When a pmd is 'unshared' it effectivelly deletes part of a processes
page tables.  The routine huge_pmd_unshare must be called with
i_mmap_rwsem held in write mode and the page table locked.  However,
consider a page fault happening within that same process.  We could
have the following race:

Faulting thread					Unsharing thread
...						     ...
ptep = huge_pte_offset()
      or
ptep = huge_pte_alloc()
...
						i_mmap_unlock_write
						lock_page table
ptep invalid   <------------------------	huge_pmd_unshare
Could be in a previously			unlock_page_table
sharing process or worse
...
ptl = huge_pte_lock(ptep)
get/update pte
set_pte_at(pte, ptep)

If the above race happens, we can update the pte of another process.

Catch this situation by doing another huge_pte_offset/page table
walk after obtaining the page table lock and compare pointers.  If
the pointers are different, then we know a race happened and we can
bail and cleanup.

In fault code, make sure to check for this race AFTER checking for
faults beyond i_size so page cache can be cleaned up properly.

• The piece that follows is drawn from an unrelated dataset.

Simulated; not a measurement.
{"material": "amorphous Hf₂Nb₂O₉ on GaN", "family": "amorphous insulators on GaN and silicon carbide", "design": {"channel": "GaN", "host": "Hf", "guest": "Nb", "share": 0.5, "nitrogen": 0}, "what": "one periodic stack of amorphous Hf₂Nb₂O₉ and GaN(0001), with two interfaces", "formula": "Ga120Hf16Nb16H18N120O81", "method": "Quenched from the melt with the learned potential PET-MAD, and partly relaxed in r²SCAN with the channel's inner planes held. The barriers use this stack's line-up, HSE06 edges for the channel, and dielectric-dependent PBE0 edges for the vibrating glass. The channel is two mirrored halves, whose backs are capped with hydrogen and face each other across a gap.", "check_against_measurements": {"summary": "Barriers for holes were compared with 18 photoemission values from three groups, mostly of simple oxides on GaN. A change of insulator within one group's values was 0.63 eV off, against 1.03 eV for predicting no change, but among the metal oxides alone it was hardly better than predicting no change. Barriers for electrons failed the same check (1.6 eV off, no better than no change), and oxynitrides, the interface's own dipole and the other properties are unchecked.", "properties": {"barrier for holes": {"bar": "missed, with an error in a change of 0.63 eV, where 0.5 was allowed and predicting no change gives 1.03", "least_change_taken_as_resolved": "0.65 eV"}}, "failed": {"barrier for electrons": "an error in a change of 1.63 eV, against a bar of 0.50 and 1.60 for predicting no change"}}, "known_limit": "Against 12 measured cases on GaN and SiC, ten of this method's conduction edges were within about 0.8 eV, as often high as low. MgO's was about 3 eV too low, and that of an oxide of Al and Ti 1.5 eV too high. So a change in the barrier for electrons between insulators was no better than predicting none.", "caveats": ["By our own rule, a cell is partly crystallised if its cations' strongest Bragg peak is over half a perfect crystal's. Glassy ones have 0.15 to 0.4 of it, and some lie between.", "The hybrid's gaps of these glasses can miss those of real films by about 2 eV either way. Silica's is 9.9 eV against a measured 8.9 (Afanas'ev and Stesmans, 2000), and MgO's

Do note that even this is not perfect.  The page table lock is in the
page struct of the pmd page.  We need the pmd pointer (ptep) to get the
page table lock.  As shown above, we can not even be certain ptep is
still valid when getting/locking the page table.  The other option is
to always use 'mm->page_table_lock' for hugetlb page table.

Signed-off-by: Mike Kravetz <mike.kravetz@oracle.com>
---
 mm/hugetlb.c | 33 ++++++++++++++++++++++++++++-----
 1 file changed, 28 insertions(+), 5 deletions(-)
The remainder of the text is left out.